WORK TO BE COMPLETED -
Write out the data exactly from its first line onward, ending with the line in which "RuIr2NbO8 (Cmm2, No." appears.

EXERCISE MATERIALS -
Simulation summary

PbSi5C3Ge3 (Cm, No. 8) by r²SCAN => mean distance d_avg of the 4 nearest atoms from the Pb site 2.777 angstrom
CuSb2Au (Cmmm, No. 65) by GGA-PBEsol => DOS near E_F (about ±0.2 eV) 0.394 states/eV per atom
Zn2AgBiO4 (Pmc21, No. 26), +3% equibiaxial strain in (001) by PET-OMAD-S (machine-learned potential) => total energy per atom referenced to zero strain 12.49 meV/atom, direction-averaged in-plane stress σ_ip (positive for tension) 4.631 GPa
WMoGeSi3 (Amm2) by GGA-PBEsol (remark: doubtful) => DOS near E_F (about ±0.2 eV) 0.105 states/eV per atom
Al2InGa3As6 (P31m, No. 157), +1.6% equibiaxial strain in (0001) by HSE06@PBE => calculated E_gap 0.95 eV
KMnSb (P4/nmm) by r²SCAN => magnetic moment 0.00 μ_B/atom
RuIr2NbO8 (Cmm2, No. 35) by DFT-LDA => magnetic moment 0.00 μ_B/atom
BiNbSe4 (P2/m), +4.5% biaxial strain in the (100) plane by DFT-LDA => DOS near E_F (about ±0.2 eV) 0.238 states/eV per atom
Sn2GeSi (P-4m2, No. 115), at p = 1.5 GPa by HSE => calculated E_g^dir 0.846 eV
K4PbO4 (P-1), at 0.5 GPa by GGA-PBE => calculated E_g^dir 1.782 eV
WMoSe4 (P-6m2, No. 187) by GW (G₀W₀@PBE) (remark: doubtful) => calculated E_gap 1.01 eV; vs experiment: Mo0.5W0.5Se2 (monolayer, P63/mmc): optical gap 1.65 eV (monolayer, 12 K, photoluminescence)
GeSe2 (Ibam), on the lattice of SiSe2 by PBE+D3(BJ) => mean nearest-neighbour (NN) spacing 2.382 angstrom, mean distance d_avg of the 4 nearest atoms from the Ge site 2.382 angstrom
CuAl2-type Zr2Ni by SevenNet-0 (machine-learned potential) => cell volume per atom 18.6 Å3/atom; vs experiment: volume 18.47 Å³/atom (diffraction)
Bi2AuCuS4 (Pm), -0.75% biaxial strain in the (001) plane by MACE-MPA-0 (machine-learned potential) => cell volume per atom 23.3 Å3/atom
rocksalt titanium nitride, +3% equibiaxial strain in (110) by MACE-MPA-0 (machine-learned potential) => cell volume per atom 9.9 Å3/atom; vs experiment: unstrained TiN (Fm-3m): volume 9.49 Å³/atom (diffraction)
TiAl3-type Pd3In (I4/mmm, No. 139), initial space group I4/mmm, form 2 by GGA-PBE (remark: doubtful: it includes the strain energy of another functional's geometry) => E_f -0.41 eV/atom
A15 trichromium silicide, +1% equibiaxial strain in (110) by r²SCAN => ρ_calc 6.742 g/cc, mean nearest-neighbour (NN) spacing 2.307 angstrom, distance from chromium to the closest atom in its first coordination shell 2.240 angstrom, maximum first-shell bond length around chromium 2.765 angstrom, lattice strain Δd/d_0 of the (110) planes -0.643 %; vs experiment: unstrained Cr3Si (A15, Pm-3n): density 6430 kg/m³
YVO3 (Pnma, No. 62), initial structure: P21/c by PET-OMat-S (machine-learned potential) => energy relative to the Pnma phase 0.14 meV/atom
ScGe2SbSe5 (P3m1, No. 156), uniaxial strain ε = -1.5% along [1-100] by rev-vdW-DF2 => cell volume per atom 24.0 Å3/atom
Ti3SiO8 (P2/m) by GGA-PBE => effective mass of electrons 0.98 m_0
Hf3ZrO8 (Amm2, No. 38) by r²SCAN => cell volume per atom 11.0 Å3/atom
Cs3TaO8 (I-42m, No. 121), +3% biaxial (110) strain at constant perpendicular cell length by r²SCAN => effective mass of electrons 1.12 m_0
InGaAl2O6 (R3, No. 146), -1.2% equibiaxial strain in (10-10) by HSE06@PBE => calculated E_gap 5.09 eV
HfZrCl8 (P2, No. 3) by PET-OMAD-S+D3(BJ) (machine-learned potential) => E_f -1.92 eV/atom
CuGaI4 (I-4, No. 82), +2.25% equibiaxial strain in (001) by HSEsol => calculated E_g^dir 2.927 eV
LuRu3B2 (P6/mmm), -3% biaxial strain in the (0001) plane by r²SCAN => DOS near E_F (about ±0.2 eV) 0.579 states/eV per atom, total energy per atom referenced to zero strain 38.66 meV/atom, direction-averaged in-plane stress σ_ip (positive for tension) -16.43 GPa
In4Al2As3Sb3 (P3m1, No. 156) by GGA-PBEsol => E_f -0.14 eV/atom
willemite-II silicon nitride (I-43d, No. 220), -1.5% equibiaxial strain in (001) by r²SCAN => ⟨ε_∞⟩ 4.375; vs experiment: unstrained Si3N4 (P63/m): electronic permittivity 4
Pb3P2As4I4 (P3m1, No. 156) by GGA-PBE => cell volume per atom 40.6 Å3/atom
CsKClI (R3m, No. 160) by PET-MAD-S 1.6 (machine-learned potential) => Voigt–Reuss–Hill shear modulus 6.82 GPa, aggregate Young's modulus Y (VRH) 17.49 GPa, C11 20.74 GPa, C12 7.52 GPa, C13 10.93 GPa, C33 21.38 GPa
Ge2BiSc3Te8 (Pm) by GGA-PBEsol => E_f -0.45 eV/atom
TaWMoAs3 (P-6m2, No. 187) by PET-OMAD-S (machine-learned potential) => bulk elastic modulus 190 GPa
Calculated properties

| crystal | space group | case | functional | remark | result |
|---|---|---|---|---|---|
| RuSeTe | P213 | - | GGA-PBEsol | - | volume 19.4 Å³ per atom |
| YCu3O4 | Pm-3n | F substituting for O, 1 in 16 | r²SCAN | - | substitution energy -0.55 eV |
| Pt-Ir-Al compound Pt₃Ir₂Al | Cmmm | - | r2SCAN+rVV10 | - | density of states within about 0.4 eV of the Fermi level 0.967 states/eV per atom |
| Zn6S5Te | C2 | neutral S vacancy (site 3 of 3), 36-atom cell | HSE | - | calculated widest gap near the Fermi level 2.774 eV; calculated gap between filled and empty levels 2.774 eV |
| Sr-Pd-Au-Ga compound Sr₂Pd₃Au₃Ga₂ | C2/m | - | SCAN | - | calculated band gap 0.00 eV |
| ordered Zr₀.₅Ti₀.₅Te₂ | C2/m | 2D sheet, 2-layer stack | vdW-DF3-opt2 | - | density of states within about 0.2 eV of the Fermi level 0.343 states/eV per atom |
| Heusler TiCu₂Al | - | - | OFR2 | doubtful: it includes the strain energy of another functional's geometry | energy of formation -0.32 eV per atom |
| Ti2PtNiCu2Al2 | P-4m2 | W substituting for Ti, 1 in 8 | r²SCAN | - | substitution energy 2.10 eV |
| Co2PtNi2 | C2/m | (001) surface, 4.0 Å film | HSEsol | doubtful: the run may have ended in a false, metastable or unconverged electronic or spin state | density of states within about 0.2 eV of the Fermi level 0.356 states/eV per atom; spin polarisation near the Fermi level -29.78 %; largest spin moment on one atom 2.138 μB |
| Cu3Nb2O8 | P-1 | Ru substituting for Cu (site 1 of 2), 1 in 6 | r²SCAN | not the ground state | net spin moment of the cell 5 μB; largest spin moment on one atom 1.100 μB |
| Pd-Ni-Au-Sn compound Pd₆NiAu₂Sn₆ | P3m1 | Ga-for-Sn substitution (site 4 of 6), substitution level 1/18 | GGA-PBEsol | - | density of states within about 0.4 eV of the Fermi level 0.407 states/eV per atom |
| rock-salt strontium sulfide(0 0 1) slab | Fm-3m | 14.9 Å thick | AM05 | doubtful: it includes the strain energy of another functional's geometry | surface energy 0.43 J/m² |
| Ac2ZnMnO6 | C2/m | neutral Mn-on-Ac antisite, 30-atom cell, from the pure elements | HSE | doubtful: it includes the strain energy of another functional's geometry | defect formation energy 6.12 eV |
| Y-Co-Al compound YCo₄Al | P-6m2 | Rh-for-Co substitution (6-fold site), substitution level 1/24 | r²SCAN | - | density of states within about 0.4 eV of the Fermi level 0.766 states/eV per atom; spin polarisation near the Fermi level -48.56 %; net spin moment of the cell 32.41 μB; largest spin moment on one atom 1.814 μB |
| Zn3PbS4 | Pm-3m | - | SevenNet-l3i5 (machine-learned potential) | - | shear modulus (Hill average) 30.93 GPa; Young's modulus (Hill average) 81.54 GPa; highest zone-centre vibration of the computed cell 267.9 cm⁻¹; Poisson's ratio (Hill average) 0.318; longitudinal speed of sound in a polycrystal 4.537 km/s; transverse speed of sound in a polycrystal 2.343 km/s |
| Fe-Ir-Rh compound FeIr₂Rh | - | thin film exposing the (100) face, thickness ≈ 8 Å, indexed as {110} in the underlying tetragonal cell | GGA-PBEsol | - | work function 5.18 eV |
| Mn-Fe-Ni compound MnFe₃Ni₂ | C2/m | (0 0 1) facet, 10.4 Å thick | GGA-PBEsol | doubtful | calculated band gap 0.00 eV |
| RbK3Na2As2 | P3m1 | (11-20) surface, 10.6 Å film | PET-OMat-S (machine-learned potential) | - | surface energy 0.25 J/m² |
| titanium tantalum niobium carbide TiTa₂NbC₄ | P4mm | (1 1 0) facet, 6.6 Å thick | HSE | doubtful: it includes the strain energy of another functional's geometry | surface energy 1.64 J/m² |
| manganese zinc oxide MnZn₂O₃ | Cc | neutral vacant Zn site (site 2 of 2), supercell of 36 atoms | r2SCAN+rVV10 | - | net spin moment of the cell 2 μB; largest spin moment on one atom 4.126 μB |
| Ir2Ni | Immm | (001) surface, 11.7 Å film | GGA-PBEsol | - | density of states within about 0.2 eV of the Fermi level 1.498 states/eV per atom |
| Lu-Zn-Sn compound LuZnSn₂ | P4/nmm | (1 0 0) facet, 8.5 Å thick | r²SCAN | - | work function 4.01 eV |
| wurtzite InN | P63mc | Mn substituting for In, 1 in 18 | HSE | doubtful: the moment doesn't fit the electron count, so bands are partly filled on this k-mesh | net spin moment of the cell 3.75 μB; largest spin moment on one atom 3.598 μB |
| RbScFeCl6 | P312 | - | HSE | doubtful | calculated widest gap near the Fermi level 3.727 eV |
Calculated properties

At the r2SCAN+U level, CrTcF6 (#12) shows a conduction-band density-of-states effective mass of 1.9 m_0, an effective density of states for electrons at T = 300 K of 6.8e+19 cm^-3, a separation between the lowest conduction band and the next one of the same spin of 0.57 eV, a separation between E_c↑ and E_c↓ of 0.97 eV, a hole eff. mass of 2.6 m_0 and an effective hole mass for density of states calculations of 5.4 m_0. At the r2SCAN+U+rVV10 level, Co5FeO12 (C2/m) shows a saturation magnetization of 0.20 T. At the r2SCAN level, SrMgAu4Zn2 (#166) shows a plasma energy ħω_p of 5.92 eV, a √⟨v_F²⟩ of 9.08 ×10⁵ m/s, an electrical resistivity times electron MFP of 13.6 ×10⁻¹⁶ Ω m², a smallest principal plasma frequency of 3.62 eV, an ω_p,max of 6.78 eV and a ρ_0λ along the best axis of 10.6 ×10⁻¹⁶ Ω m². At the r2SCAN level, Y2Au4Zn3Al (P-4m2) shows a density of states at the Fermi level of 0.47 per eV per atom. According to r2SCAN+rVV10, CuGa4AlTe8 (#111) has a conduction-band effective mass of 0.34 m_0. At the r2SCAN level, LiAc2BiS5 (#36) shows a per-atom electron population of the occupied Bi(6s) states of 1.9, a centre of gravity of the occupied Bi 6s states with respect to the top of the valence band of -9.72 eV, a per-atom electron population of the occupied Bi(6p) states of 2.1, a per-atom electron population of the occupied Ac(6d) states of 1.7, a per-atom electron population of the occupied Ac(5f) states of 0.5 and a centre of gravity of the occupied Ac 5f states with respect to the top of the valence band of -3.05 eV. According to r2SCAN, Nb2Co3Ir3 (#47) has a mean atomic volume of 14 A^3/atom. At the r2SCAN level, Sr4PdGa (#15) shows a principal EFG component V_zz at the Pd site of 4.73 ×10²¹ V/m², a (V_xx − V_yy)/V_zz at the Pd site of 0.93, a magnitude of C_Q(Pd) of 75.5 MHz, a frequency of the uppermost Pd NQR line of 20.2 MHz, a principal EFG component V_zz at the Ga site of 5.91 ×10²¹ V/m² and a (V_xx − V_yy)/V_zz at the Ga site of 0.14. According to r2SCAN+U, FrK2VO4 (#121) has an average volume of francium atoms by Bader partitioning of 38.8 Å³, an average volume of potassium atoms by Bader partitioning of 20.3 Å³, an average volume of vanadium atoms by Bader partitioning of 7.8 Å³ and an average volume of oxygen atoms by Bader partitioning of 19.1 Å³. According to r2SCAN+rVV10 shifted to the HSE06 gap, KBrCl (#12) has a refractive index (589 nm, 19° from c) of 1.56, a refractive index n along [010] at λ = 589 nm of 1.56 and a n(589 nm) at 17° from the a axis of 2.56. At the r2SCAN+rVV10 level, K3ZnIn3Br8 (#166) shows an E_f of -1.2 eV/atom. At the r2SCAN level, the 119Sn nuclear gamma resonance (NGR) spectrum of Zr12AlSn3 (#123) shows a site-averaged isomer shift δ_IS (CaSnO3 or SnO2 reference) of 1.47 mm/s. According to r2SCAN, Zr4Ti3 (P63/m) has a R(450 nm) of 61 %, a R(550 nm) of 61 %, a R(633 nm) of 62 % and a R(650 nm) of 61 %. According to HSE06, TlHSeO3 (#2) has a theoretical band gap E_g of 4.2 eV. At the r2SCAN level, Sc2CrInC (#123) shows a principal EFG component V_zz at the Sc site of -9.25 ×10²¹ V/m², a (V_xx − V_yy)/V_zz at the Sc site of 0.11, a magnitude of C_Q(Sc) of 49.2 MHz, a frequency of the uppermost Sc NQR line of 10.5 MHz, a principal EFG component V_zz at the Cr site of -12.2 ×10²¹ V/m² and a (V_xx − V_yy)/V_zz at the Cr site of 0.00. According to r2SCAN+U, Sr2YFe3O8 (#123) has a conduction-band density-of-states effective mass of 3.2 m_0, an effective density of states for electrons at T = 300 K of 1.5e+20 cm^-3, a separation between the lowest conduction band and the next one of the same spin of 0.22 eV, a hole eff. mass of 0.68 m_0, an effective hole mass for density of states calculations of 2.2 m_0 and a hole effective density of states (Nv) at 300 K of 8.2e+19 cm^-3. According to r2SCAN, Sr3N2 (#167) has an average volume of strontium atoms by Bader partitioning of 20.9 Å³ and an average volume of nitrogen atoms by Bader partitioning of 25.0 Å³. At the r2SCAN+rVV10 level, CaIn2Bi2 (#63) shows a mean energy of the filled bismuth 6p states measured from the Fermi level of -2.36 eV. At the r2SCAN level, La2InSi2 (#127) (remark: metallic, and in good metals electrons carry most of the heat) shows a K/μ of 1.69, a longitudinal speed of sound of 4.36 km/s, a v_t of 2.50 km/s, a Debye sound velocity v_D of 2.78 km/s, a T_Debye of 281 K and a minimum lattice thermal conductivity of 0.60 W/m·K. At the r2SCAN level, Rh3PtZn4 (#123) shows a density of states at the Fermi level of 0.35 per eV per atom. According to r2SCAN, ScZrC (#12) has a nearest-neighbour bond length d(Zr–C) of 2.27 Å and a nearest-neighbour bond length d(Sc–C) of 2.29 Å. According to r2SCAN+rVV10, Cs3InI4 (Cmmm) has a centre of gravity of the occupied I 5p states with respect to the top of the valence band of -1.25 eV. According to r2SCAN, Sc5HfGa6 (#71) has a CIELAB lightness L* of 81, a colour parameter a* of 1, a color parameter b* of 2 and a metric chroma C*_ab of 2. According to r2SCAN, Rb4TlLa3O8 (#166) has a nearest-neighbour bond length d(Tl–O) of 2.42 Å, a nearest-neighbour bond length d(La–O) of 2.43 Å and a nearest-neighbour bond length d(Rb–O) of 2.93 Å.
DFT results

Within HSEsol, Hg16CdBe15Te32 (I-4) is found to have a computed energy band gap of 1.8 eV.
OsSbS (P2₁/c, monoclinic) was studied in HSE06, where its valence band complexity factor N_v*K* from HSE06 equals 3.1, its smallest principal hole effective mass (HSE06) equals 0.95 m₀, its largest eigenvalue of the HSE06 hole effective mass tensor equals 2.92 m₀, its minimum vertical separation between the two highest valence bands near the VBM (HSE06) equals 0.10 eV, its assured hole complexity factor calculated with the HSE06 hybrid functional equals 1.1 and its assured hole density-of-states effective mass (HSE06) equals 1.01 m₀.
Within r2SCAN, the dilute limit of Yb doping in HfTa₅C₅ (C2/m, monoclinic) is found to have a dissolution energy of ytterbium of -0.13 eV, a solution energy of Yb referenced to its chemical potential at saturation of 0.14 eV and an Yb impurity relaxation volume Ω_rel of 2.3 Å³.
Within HSE06 with spin-orbit coupling where it matters, averaged at 300 K, over all directions, BeGeAs2 (I-42d) is found to have an average hole effective mass (HSE06) of 0.35 m₀.
Bᵢ in Co₁₀GaB₃ (Fm-3m, cubic) was studied in r2SCAN, where its E_bind (single B interstitial) equals -0.08 eV, its change in cell volume induced by one extra boron atom equals 1.5 Å³ and its change in total cell magnetisation on addition of one boron atom equals -2.53 μ_B.
Within PBEsol, TaNiGe (Pnma) is found to have a ΔH_f of -0.5 eV per atom.
Tl2Hg3Te4 (C2/c) was studied in r²SCAN+rVV10, where its density ρ equals 8.72 g/cm3, its energy above the lowest-energy combination of other phases equals -18 meV per atom and its energy of cohesion equals 2.12 eV per atom.
Nb₃Al₂C (P4₁32, cubic) was studied in PBEsol, where its density ρ equals 6.53 g/cm3, its energy above the lowest-energy combination of other phases equals -2 meV per atom and its electronic density of states at the Fermi level N(E_F) equals 0.30 per eV per atom.
Within r²SCANh, Ca8CrGe7O24 (P-1) is found to have a computed energy band gap of 1.9 eV.
Ag₂HgSiSeS₃ (Cm, monoclinic) was studied in r2SCAN, where its hydrogenic acceptor ionization energy E_A equals 124.1 meV, its effective acceptor Bohr radius a_A equals 4.5 Å, its donor level depth E_C − E_D (hydrogenic model) equals 15.3 meV, its orbit radius of a donor electron in the hydrogenic model equals 35.1 Å and its static relative permittivity ε_r screening a point charge equals 13.5.
Within r²SCAN+rVV10, Ho₃GaS₆ (Cmc2₁, orthorhombic) is found to have a compression modulus of 75 GPa.
Zr₅Mo(201) (C2/m, monoclinic) was studied in r2SCAN, where its surface formation energy equals 1.7 J/m^2.
Within r²SCAN+rVV10, γ-TiAl (remark: the magnetic order is undecided) is found to have a maximum magnetic moment on an individual atom of 0.31 μ_B, a μ_0M of 0.00 T, an abs((N_↑ − N_↓)/(N_↑ + N_↓)) at E_F of 0.00 % and an energy of the lowest non-ferromagnetic order relative to the ferromagnetic state of -1 meV per magnetic atom.
The (213) surface of TaMo2 (I4/mmm) was studied in r2SCAN, where its surface formation energy equals 3.3 J/m^2.
Within r2SCAN, Al₃BC₃(10-10) (P6₃/mmc, hexagonal) is found to have an ionization energy of 4.8 eV.
CdAlSbSe (Pca2₁, orthorhombic) was studied in a fit to the RPA's screening (on r²SCAN's bands), where its screening parameter equals 1.15 Å⁻¹.
Vac_Zn⁰ in AgCuZnSiTe₄ (I-4, tetragonal) (Zn-rich) was studied in r²SCAN+rVV10, where its ΔE_f equals 1.1 eV.
Within r²SCAN+rVV10, against HSE06's band edges, Sb_Te in Ga₂Te₃ (Cc, monoclinic) is found to have a deepest defect level measured from the nearest band edge of 0.25 eV, a defect donor level below the conduction band edge of 1.32 eV, an E_A − E_V of 0.25 eV, a classical carrier capture barrier ΔE_b of 0.69 eV and a peak position of the acceptor luminescence band of 0.84 eV.
Within r2SCAN, the (20-21) surface of SrPt6B4 (P-3m1) is found to have an E_vac − E_F of 4.6 eV.
Sb₄AsTe₇ (P-3m1, trigonal) was studied in vdW-DF3-opt2, where its average volume per atom equals 31 A^3/atom.
Within r2SCAN, Ni₄Cu₃ (R-3m, rhombohedral) is found to have an average volume per atom of 11 A^3/atom.
PtSbTe (P2₁3, cubic) was studied in r2SCAN, where its compression modulus equals 101 GPa.
Interstitial H in RhZn (Pm-3m) was studied in r2SCAN, where its E_bind (single H interstitial) equals -0.14 eV, its change in cell volume induced by one extra hydrogen atom equals 3.2 Å³ and its change in total cell magnetisation on addition of one hydrogen atom equals 0.00 μ_B.
Within HSE06, AcSb (Fm-3m, cubic) is found to have a computed smallest direct band-gap energy E_g,dir of 0.63 eV.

DFT results

We ran r²SCAN+rVV10 on AgIn3Te2Se3 (space group P1) and found that its calculated bandgap is 1.0 eV.

We ran r2SCAN on Bi2PdO4 (space group No. 130) and found that its formation enthalpy is -1.1 eV per atom.

When copper(I) perrhenate (space group No. 82) is calculated with HSE06, the calculated Eg^dir is 2.76 eV.

When NaTlAg3Bi3Cr16O56 (space group No. 79) is calculated with r2SCAN, the formation enthalpy is -1.6 eV per atom.

We ran r2SCAN on RbInMo8O16 (space group No. 2) and found that its formation enthalpy is -2.0 eV per atom.

We ran r2SCAN on AcPdH3 (space group Pm-3m) and found that its volume is 12 Å3/atom.

We ran r2SCAN on Zr3TaN4(01-15) surface (space group No. 166) and found that its surface energy σ is 1.7 J/m².

We ran r2SCAN on ZnGa2SnN4(230) surface (space group No. 31) and found that its surface energy σ is 1.7 J/m².

We ran RPBE on the (211) surface of LiRh2Si2 (space group P4/mbm) (slab: large) and found that its RPBE adsorption energy of H is -0.23 eV, its RPBE adsorption energy of S is -1.43 eV and its hydrogen adsorption energy minus sulfur adsorption energy calculated with the RPBE functional is 1.21 eV.

When Sc2ZrO (space group Cmmm) is calculated with r2SCAN, the Wulff shape elongation is 1.03, the equilibrium crystal shape (ECS) flatness is 1.07, the relative area of the most exposed facet family in the Wulff construction is 29 %, the area-weighted mean surface energy from the Wulff construction is 1.46 J/m², the formation energy of a 5 nm nanoparticle is -1.371 eV per atom and the sphericity of the Wulff shape is 0.95.

When ScZr5N6 (space group C2/m) is calculated with r2SCAN, the net spin moment is 0.0 Bohr magnetons per atom.

We ran r²SCAN+U+rVV10 on the (0001) surface of TlNi2GeO3(AsO4) (space group P31c) and found that its surface energy σ is 0.8 J/m².

We ran HSE06 on KNa11Rh6F36 (space group No. 150) and found that its formation enthalpy is -2.3 eV per atom.

We ran r2SCAN on AgBi8Sc7(BO3)16 (space group No. 2) and found that its volume is 11 Å3/atom.

We ran HSE06 on lithium hexafluorostannate (space group No. 162) and found that its calculated bandgap is 7.7 eV.

We ran r2SCAN on Sc4S4Br (space group I4/m) and found that its density ρ is 3.57 g/cm3, its E_compound − E_competing phases is 43 meV atom⁻¹, its cohesive energy is 5.35 eV per atom and its density of states at the Fermi energy is 0.36 per eV per atom.

When Fe5GaB2 (space group No. 140) is calculated with r2SCAN, the incompressibility is 183 GPa.

We ran r2SCAN on TaIr8 (space group I4/mmm) and found that its net spin moment is 0.0 Bohr magnetons per atom.

We ran r²SCAN+rVV10 on YRu2Sb (space group Fm-3m) and found that its formation enthalpy is -0.5 eV per atom.

When Mg3Ti4ReN8 (space group No. 166) is calculated with r2SCAN, the volume is 10 Å3/atom.

We ran HSE06 on Sr4GeSi3O8(OH)8 (space group No. 5) and found that its calculated bandgap is 6.5 eV.

We ran HSE06 on Ba2PI (space group R-3m) and found that its calculated bandgap is 1.9 eV.

When RuAl6 (space group No. 63) is calculated with r2SCAN, the net spin moment is 0.0 Bohr magnetons per atom.

We ran r²SCAN+rVV10 on K3Au (space group No. 63) and found that its formation enthalpy is -0.1 eV per atom.

We ran r²SCAN+rVV10 on BaSn2Te2 (space group P-3m1) and found that its formation enthalpy is -0.8 eV per atom.

We ran PET-MAD corrected by r²SCAN+rVV10, by classical dynamics on YAgTe2 (space group P3m1) (element: Ag, temperature: 600, vacancies: 0) and found that its base-10 logarithm of the tracer self-diffusion coefficient of silver at 600 K with no defects introduced (value or upper bound) is -5.27 log₁₀ of cm²/s, its log₁₀ Ag-ion conductivity (or upper bound) of the defect-free crystal at 600 K from MD with a DFT-corrected potential is -0.77 S/cm and its Ag diffusion activation energy Ea (pristine crystal, MD with a DFT-corrected MLIP) is 0.21 eV.

We ran r²SCAN+rVV10 on TlTiSbO6 (space group No. 149) and found that its density ρ is 7.14 g/cm3, its E_compound − E_competing phases is 34 meV atom⁻¹ and its cohesive energy is 4.99 eV per atom.

When barium cuprate(131) surface (space group No. 63) is calculated with r²SCAN+U, the surface energy σ is 0.8 J/m².

When Cu2HgSiSe3S (space group No. 8) is calculated with r2SCAN, the rigidity modulus is 27 GPa and the E is 71 GPa.

We ran r2SCAN on Ti2Ni7 (space group C2/m) and found that its average vacancy-set energy is 1.62 eV.

When Sc2Ni3ZnSb3 (space group No. 156) is calculated with r²SCAN+rVV10, the density ρ is 7.11 g/cm3, the cohesive energy is 4.39 eV per atom and the density of states at the Fermi energy is 0.229 per eV per atom.

We ran r2SCAN on TaRe2 (space group I4/mmm) and found that its formation enthalpy is -0.2 eV per atom.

SOLUTION BELOW -
Simulation summary

PbSi5C3Ge3 (Cm, No. 8) by r²SCAN => mean distance d_avg of the 4 nearest atoms from the Pb site 2.777 angstrom
CuSb2Au (Cmmm, No. 65) by GGA-PBEsol => DOS near E_F (about ±0.2 eV) 0.394 states/eV per atom
Zn2AgBiO4 (Pmc21, No. 26), +3% equibiaxial strain in (001) by PET-OMAD-S (machine-learned potential) => total energy per atom referenced to zero strain 12.49 meV/atom, direction-averaged in-plane stress σ_ip (positive for tension) 4.631 GPa
WMoGeSi3 (Amm2) by GGA-PBEsol (remark: doubtful) => DOS near E_F (about ±0.2 eV) 0.105 states/eV per atom
Al2InGa3As6 (P31m, No. 157), +1.6% equibiaxial strain in (0001) by HSE06@PBE => calculated E_gap 0.95 eV
KMnSb (P4/nmm) by r²SCAN => magnetic moment 0.00 μ_B/atom
RuIr2NbO8 (Cmm2, No. 35) by DFT-LDA => magnetic moment 0.00 μ_B/atom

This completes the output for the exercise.